In chapter 3, Bloch examines the meaning of the story's final footnote:

p10. ... all that is required is a single volume, ... that would consist of an infinite number of infinitely thin pages.

Of course, the finite Library discussed above (precisely one copy of each possible book) would not require a volume with an infinite number of pages. But let's assume an infinite series of copies of the Library. Under this assumption, Bloch gives three explanations of what this volume might be like, including what the resulting thickness of the entire volume would be. He touches on infinite series, sets of measure zero, and non-standard analysis (all at a very high level!). Given this sophistication, the chapter's "aftermath" about logarithms is a bit of an anti-climax. I was also surprised that he did not consider encoding the Library in a single real number (by concatenating all the books, and interpreting it as one base-25 "decimal" with a Vast number of digits).

In chapter 4, Bloch moves away from the size of the Library to its topology, again from the information given in the story:

p4. The Library is a sphere whose exact center is any hexagon and whose circumference is unattainable. ...
p6. The Library is unlimited but periodic.

From this is is clear that the Library is a 3-sphere. Bloch provides a nice little excursion into 3-spheres, 3-tori, and non-orientable 3-Klein bottles, with this time the "aftermath" going into some nice details about visualising higher dimensional spaces.

By chapter 5, Bloch is investigating more obscure, and possibly more interesting, properties of the Library. He points out an ambiguity in Borges' description of how the hexagons are arranged, and demonstrates that the "obvious" reading leads to a serpentine labyrinthine Library where spatially adjacent hexagons may be essentially unreachable along the available paths.

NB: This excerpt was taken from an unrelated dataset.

Machine-learning estimates, not calculations

ZrSi2(010) [Cmcm]/CoGe2(110) [Cmce] junction by ML-estimated r2SCAN+rVV10 → work per unit area to separate the interface into two free surfaces 3.57 J/m²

In chapter 6, Bloch looks at different interpretations of making an Order from multiple copies of the Library. Instead of an infinite Library made of identical copies of the single Library (since this is indistinguishable from a 3-torus), he investigates copies where the books are in different orders, then copies of this where the copies are in different orders, and so on. After asking us to contemplate the number of orderings of orderings of orderings of the books, of which there are (((251 312 000)!)!)!, (which is even more mind-blowingly inconceivably combinatorically Vast than a single Library, even Vaster by far than a googolplex, but still nowhere near the size of Graham's number) he goes on to discuss the fact that for a given spatial structure of a "unit Library" (called a libit), the overall ordering of orderings of ... is unique. (This, of course, destroys any information content there might have been in the books' order on the shelves.)

In chapter 7, Bloch draws an amusing analogy between the actions of a librarian moving through the hexagons, consulting and annotating volumes, and a Turing Machine. This chapter is rather unnecessarily entitled "A Homomorphism", since:

p121. I stress that I am using the term "homomorphism" metaphorically. (In fact, I'm using "homomorphism" as a synonym for "metaphor.")

In chapter 8, Bloch discusses some other writers' analyses of The Library of Babel, showing some mathematical errors they make, and pointing out further interesting observations. And finally, he discusses how much Borges might have known of Cantor's and Russell's work, from analysing the annotations Borges made in the books in his own, much smaller, and much more useful, library.

If you are interested in teasing out the implications of what might appear to be throw-away lines in short stories, and if you need further convincing that Borges was a genius, this is a fun way to start.